When taking a look at your technique, you would need to sample the memory quite often, compared to a clustered/cell deferred rendering pipeline, where the lights are stored as uniforms/parameters.
In my experience with clustered, you store all the lights in the buffer in a very similar manner, except each cluster has a linear section of the buffer.
e.g. pseudo-shader:
struct ClusterLightRange { int start, size; };
struct LightInfo { float3 position; etc };
Buffer<ClusterLightRange> clusters;
Buffer<Lights> lights;
ClusterLightRange c = clusters[ClusterIdxFromPixelPosition(pixelPosition)];
for( int i=c.start, end=c.start+c.size; i!=end; ++i )
{
Light l = lights[i];
DoLight(l);
}
So the main additional cost is doing a bounding sphere test per light that you visit, and iterating through the light array as a linked-list rather than a simpler linear array traversal. On modern hardware, it should do pretty well. Worse than clustered, but probably not by much -- especially if the "DoLight" funciton above is expensive.

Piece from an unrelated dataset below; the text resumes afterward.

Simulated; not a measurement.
{"material": "AlN with B on 4.17% of the cation sites, as a (0001) film at -3% biaxial strain", "wanted": "its permittivity, stiffness and piezoelectric constants", "series": ["AlN with 2 B on cation sites, in a cell of 48 formula units, as a film: the strain changes", "AlN with n B on cation sites, in a cell of 48 formula units, as a film at -3% strain: the number n changes"], "method": "Plane-wave PAW DFT in our DFT code, at 0 K, in a neutral periodic cell of 48 formula units, Al46B2N48, with a smooth cutoff centred at 570 eV (510 in HSE06). Structures were searched with the learned potential PET-MAD, and relaxed on the forces of r²SCAN+rVV10. The cations are in one fixed quasi-random arrangement. The film is a bulk cell with no surfaces, whose plane is held at this strain from the same composition's stress-free wurtzite phase (positive is tensile). Its height is free. Values in r²SCAN, PBEsol and LDA are each relaxed again in that functional, on its own lattice. Gaps are between the last filled and the first empty level on four k-points that include Γ, after a search for lower electronic states, and HSE06's are on the r²SCAN+rVV10 structures. Optical permittivities and Born charges are by perturbation theory, on k-points that our DFT code refines. The ions' harmonic response, the stiffness and the Berry phases are by finite differences on the k-point (¼, ¼, ¼).", "definitions": "Permittivities are relative and at fixed strain, stiffnesses are at fixed field, and piezoelectric constants are the proper ones. All are those of one domain, with no part from moving walls, hopping defects or a change of phase. Axis 3 is c, from a cation to the anion that it bonds along c, and the tensors are averaged about it. d33f = e33/C33 and e31f = e31 − e33·C13/C33 are a clamped film's, kt² = e33²/(e33² + ε₀·ε33·C33), and the sound speed is the longitudinal one at open circuit. Stiffnesses are the slopes of the stress in the strained state, and C13 is that of σ3. The effective polar frequency is that at which one vibration with all the Born charges' strength would give the ions' part of the permittivity. The shifts are means along axis 3, for a field or a strain along it, and linearity is tested only there. Coordinations are Hoppe's effective ones.", "known_errors": ["Mean errors of r²SCAN+rVV10 against measurements at room temperature, with marks that were set beforehand: undoped wurtzites' stiffness, 5% on 15 values (mark 10%); undoped wurtzites' piezoelectric constants, 17% on 6 values (mark 20%); undoped wurtzites' static permittivity, 8% on 5 values (mark 15%); AlScN's stiffness, 5% on 14 values (mark 10%) and 8% on 6 changes with doping (mark 50%); AlScN's piezoelectric constants e, 10% on 11 values (mark 20%) and 22% on 2 changes with doping (mark 50%); AlScN's piezoelectric constants d, 13% on 7 values (mark 30%); d33 in wurtzite alloys other than AlScN, 57% on 4 values (mark 30%), which misses; their gain in d33, 37% on 6 changes with doping (mark 50%); AlN alloys' coupling, 36% on 7 values (mark 30%) and 65% on 2 changes with doping (mark 50%), which misses; AlN alloys' sound speed, 6% on 5 values (mark 7%) and 20% on 3 changes with doping (mark 50%); AlN alloys' static permittivity, 19% on 8 values (mark 20%); wurtzites' optical permittivity, 12% on 11 values (mark 10%) and 37% on 5 changes with doping (mark 50%), which misses.", "For AlN and its alloys alone, the sizes were off by these amounts: static permittivity −35 to +15% (9 values); constants e −13 to +24% (14 values); constants d −22 to +28% (9 values); coupling −4 to +94% (7 values); stiffness −16 to +14% (19 values); optical permittivity −6 to −3% (3 values).", "Most alloys' measured values are films' or resonators', and laboratories differ by up to about half, so that error may not all be the method's. Strained films, GaN's piezoelectric constants and hosts other than AlN, GaN and ZnO weren't checked against measurements.", "Against denser k-meshes, in three alloys, the semilocal permittivities, stiffnesses and e33 moved by 0.2% at most, and the shears' e by under 2%.", "In 8 polar cells VASP, along our DFT code's patterns of shifts, differed on average by 12.6% in the ions' part of ε33, 1.2% in e33 and 0.3% in C33.", "In 12 nitride alloys, the standard deviation between two or three quasi-random arrangements was 0 to 8% in e33, 1 to 12% in d33f and 0 to 5% in ε33.", "In 48 random cases, two searches for the structures ended over 2 meV per formula unit apart in 9 of 158 phases, so a lower form may remain."], "phases": {"wurtzite": {"static_permittivity_33": {"r²SCAN+rVV10": 8.89, "r²SCAN": 8.93, "PBEsol": 9.43, "LDA": 9.17}, "static_permittivity_11": {"r²SCAN+rVV10": 7.5, "r²SCAN": 7.51, "PBEsol": 7.98, "LDA": 7.8}, "optical_permittivity_33": {"r²SCAN+rVV10": 4.43, "r²SCAN": 4.42, "PBEsol": 4.82, "LDA": 4.72}, "optical_permittivity_11": {"r²SCAN+rVV10": 4.16, "r²SCAN": 4.15, "PBEsol": 4.51, "LDA": 4.42}, "e33_C_per_m2": {"r²SCAN+rVV10": 0.93, "r²SCAN": 0.88, "PBEsol": 1.01, "LDA": 1.08}, "e31_C_per_m2": {"r²SCAN+rVV10": -0.75, "r²SCAN": -0.73, "PBEsol": -0.79, "LDA": -0.81}, "e15_C_per_m2": {"r²SCAN+rVV10": -0.51, "r²SCAN": -0.49, "PBEsol": -0.54, "LDA": -0.57}, "d33f_pm_per_V": {"r²SCAN+rVV10": 1.93, "r²SCAN": 1.85, "PBEsol": 2.26, "LDA": 2.29}, "e31f_C_per_m2": {"r²SCAN+rVV10": -0.97, "r²SCAN": -0.94, "PBEsol": -1.04, "LDA": -1.09}, "thickness_coupling_kt2_percent": {"r²SCAN+rVV10": 2.2, "r²SCAN": 2.0, "PBEsol": 2.7, "LDA": 3.0}, "C33_GPa": {"r²SCAN+rVV10": 480, "r²SCAN": 477, "PBEsol": 448, "LDA": 470}, "C11_GPa": {"r²SCAN+rVV10": 479, "r²SCAN": 478, "PBEsol": 443, "LDA": 464}, "C12_GPa": {"r²SCAN+rVV10": 191, "r²SCAN": 188, "PBEsol": 184, "LDA": 193}, "C13_GPa": {"r²SCAN+rVV10": 115, "r²SCAN": 113, "PBEsol": 114, "LDA": 120}, "C44_GPa": {"r²SCAN+rVV10": 112, "r²SCAN": 113, "PBEsol": 100, "LDA": 104}, "sound_speed_along_c_km_per_s": {"r²SCAN+rVV10": 11.93, "r²SCAN": 11.9, "PBEsol": 11.61, "LDA": 11.77}, "gap_eV": {"r²SCAN+rVV10": 5.3, "r²SCAN": 5.31, "PBEsol": 4.48, "LDA": 4.67, "HSE06": 6.07}, "lattice_constants_A": {"r²SCAN+rVV10": [2.99, 5.018], "r²SCAN": [2.993, 5.023], "PBEsol": [2.998, 5.033], "LDA": [2.975, 4.994]}, "what_explains_them_in_r²SCAN+rVV10": {"c_over_a": 1.678, "mean_u": 0.3736, "least_and_most_buckling_of_a_column_A": [0.61, 0.74], "volume_per_cation_site_A3": 19.42, "density_g_per_cm3": 3.446, "by_element": {"Al": {"coordination": 4.0, "bond_A": 1.857, "bader_charge_e": 2.5, "born_charge_11_33_e": [2.52, 2.66], "shift_against_N_pm_per_MV_per_cm": 0.18, "shift_against_N_pm_per_percent_of_strain": 0.74}, "B": {"coordination": 4.0, "bond_A": 1.638, "bader_charge_e": 2.22, "born_charge_11_33_e": [2.32, 2.41], "shift_against_N_pm_per_MV_per_cm": 0.22, "shift_against_N_pm_per_percent_of_strain": -0.59}, "N": {"coordination": 3.9, "bond_A": 1.841, "bader_charge_e": -2.49, "born_charge_11_33_e": [-2.51, -2.65]}}, "mean_stress_in_the_plane_GPa": -16.9, "effective_polar_frequency_11_33_per_cm": [728, 664], "ions'_part_of_the_permittivity_33": {"linear": 4.46, "between fields of ±1 MV/cm": 4.46}, "with_the_ions_clamped": {"e33_C_per_m2": -0.58, "C33_GPa": 552}, "ions'_part_of_e33_C_per_m2": {"linear": 1.51, "between strains of ±0.5%": 1.51}}}}, "changes": {"from": "AlN with B on 4.17% of the cation sites, as a (0001) film at 0% biaxial strain", "the wurtzite phase's static permittivity along c": {"r²SCAN+rVV10": -0.43, "r²SCAN": -0.42, "PBEsol": -0.51, "LDA": -0.5, "methods_agree_on_the_sign": "yes"}, "the wurtzite phase's e33, in C/m²": {"r²SCAN+rVV10": -0.54, "r²SCAN": -0.54, "PBEsol": -0.55, "LDA": -0.54, "methods_agree_on_the_sign": "yes"}, "the wurtzite phase's d33 with its plane clamped, in pm/V": {"r²SCAN+rVV10": -1.81, "r²SCAN": -1.78, "PBEsol": -2.04, "LDA": -1.98, "methods_agree_on_the_sign": "yes"}, "the wurtzite phase's thickness coupling kt², in %": {"r²SCAN+rVV10": -4.0, "r²SCAN": -3.9, "PBEsol": -4.4, "LDA": -4.5, "methods_agree_on_the_sign": "yes"}, "the wurtzite phase's C33, in GPa": {"r²SCAN+rVV10": 88, "r²SCAN": 85, "PBEsol": 86, "LDA": 91, "methods_agree_on_the_sign": "yes"}}, "r²SCAN+rVV10_structure_of_the_wurtzite_phase": {"cell_A": [[8.97, 0.0, 0.0], [0.0, 10.357, 0.0], [0.0, 0.0, 10.036]], "fractional_positions": {"Al": "0.0004 0.9987 0.0001; 0.1680 0.2483 0.0003; 0.9978 0.1661 0.2499; 0.1673 0.4147 0.2506; 0.0033 0.0005 0.5004; 0.1684 0.2437 0.5006; 0.9993 0.1665 0.7512; 0.1668 0.4157 0.7506; 0.0004 0.5002 0.0007; 0.1671 0.7517 0.9999; 0.9969 0.6666 0.2506; 0.1702 0.9182 0.2544; 0.0025 0.5006 0.5006; 0.1713 0.7540 0.5010; 0.9994 0.6676 0.7502; 0.1691 0.9183 0.7439; 0.3342 0.9991 0.9983; 0.4994 0.2499 0.0000; 0.3355 0.1620 0.2536; 0.5010 0.4212 0.2509; 0.4983 0.2451 0.5009; 0.3337 0.1638 0.7444; 0.5012 0.4170 0.7501; 0.3334 0.5000 0.0003; 0.5032 0.7497 0.0034; 0.3375 0.6658 0.2503; 0.5008 0.9146 0.2544; 0.3331 0.4988 0.5013; 0.4981 0.7527 0.4945; 0.3347 0.6670 0.7506; 0.4978 0.9166 0.7431; 0.6654 0.9993 0.9997; 0.8326 0.2513 0.0006; 0.6666 0.1677 0.2506; 0.8315 0.4230 0.2512; 0.6625 0.0011 0.5009; 0.8333 0.2515 0.5006; 0.6669 0.1667 0.7509; 0.8321 0.4184 0.7498; 0.6662 0.5040 0.0045; 0.8298 0.7480 0.0043; 0.8289 0.9125 0.2508; 0.6645 0.5031 0.4941; 0.8310 0.7489 0.4946; 0.6662 0.6671 0.7485; 0.8329 0.9152 0.7500", "B": "0.3339 0.9999 0.4985; 0.6657 0.6677 0.2493", "N": "0.9986 0.9961 0.1887; 0.1685 0.2465 0.1883; 0.9987 0.1665 0.4363; 0.1683 0.4122 0.4377; 0.9990 0.0000 0.6869; 0.1661 0.2490 0.6869; 0.9992 0.1664 0.9385; 0.1668 0.4158 0.9376; 0.0014 0.5000 0.1873; 0.1672 0.7513 0.1883; 0.0034 0.6694 0.4371; 0.1851 0.9263 0.4443; 0.0006 0.5004 0.6877; 0.1674 0.7497 0.6874; 0.9990 0.6679 0.9388; 0.1678 0.9178 0.9325; 0.3363 0.9968 0.1841; 0.4996 0.2524 0.1882; 0.3339 0.1469 0.4439; 0.4980 0.4131 0.4371; 0.3338 0.9997 0.6661; 0.5006 0.2501 0.6871; 0.3341 0.1651 0.9330; 0.5018 0.4174 0.9384; 0.3326 0.4999 0.1865; 0.5182 0.7425 0.1951; 0.3329 0.6651 0.4362; 0.4820 0.9262 0.4436; 0.3334 0.4998 0.6882; 0.5007 0.7490 0.6820; 0.3348 0.6677 0.9388; 0.4993 0.9153 0.9329; 0.6652 0.0002 0.1876; 0.8316 0.2544 0.1875; 0.6673 0.1671 0.4368; 0.8339 0.4191 0.4373; 0.6671 0.0002 0.6872; 0.8332 0.2510 0.6878; 0.6667 0.1664 0.9377; 0.8315 0.4186 0.9382; 0.6657 0.5198 0.1951; 0.8149 0.7402 0.1946; 0.6639 0.6696 0.4167; 0.8325 0.9175 0.4372; 0.6661 0.5016 0.6824; 0.8323 0.7492 0.6828; 0.6662 0.6671 0.9342; 0.8330 0.9147 0.9385"}}, "run_times": ["one phase's search with PET-MAD, and its r²SCAN+rVV10 relaxations in our DFT code (96 atoms): 122 s on 4 vCPUs (AMD EPYC).", "one phase's search with PET-MAD, and its r²SCAN+rVV10 relaxations in our DFT code (96 atoms): 98 s on 8 vCPUs (AMD EPYC).", "one phase's r²SCAN+rVV10 relaxations in our DFT code as a clamped film, with starts and steps from PET-MAD (96 atoms): 108 s on 4 vCPUs (AMD EPYC).", "r²SCAN+rVV10 relaxations and responses to fields and strains, for 1 phase, in our DFT code (96 atoms): 630 s on 8 vCPUs (AMD EPYC).", "the phases relaxed again in r²SCAN, in our DFT code, with steps from PET-MAD (96 atoms): 68 s on 4 vCPUs (AMD EPYC).", "r²SCAN relaxations and responses to fields and strains, for 1 phase, in our DFT code (96 atoms): 467 s on 8 vCPUs (AMD EPYC).", "the phases relaxed again in PBEsol, in our DFT code, with steps from PET-MAD (96 atoms): 55 s on 4 vCPUs (AMD EPYC).", "PBEsol relaxations and responses to fields and strains, for 1 phase, in our DFT code (96 atoms): 261 s on 8 vCPUs (AMD EPYC).", "the phases relaxed again in LDA, in our DFT code, with steps from PET-MAD (96 atoms): 45 s on 4 vCPUs (AMD EPYC).", "LDA relaxations and responses to fields and strains, for 1 phase, in our DFT code (96 atoms): 234 s on 8 vCPUs (AMD EPYC).", "HSE06 single points in our DFT code, with a search for lower electronic states (96 atoms): 13 s on one H200."]}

It would be interesting to do some comparisons between the two using (A) a simple Lambert lighting model, and (B) a very complex Cook-Torrence/GGX/Smith/etc fancy new lighting model.
Also, you could merge this technique with clustered shading:
A) CPU creates the BVH as described, and uploads into a GPU buffer.
B) A GPU compute shader traverses the BVH for each cluster, and generates the 'Lights' buffer in my pseudo example above.
C) Lighting is performed as in clustered shading (as in my pseudo example above).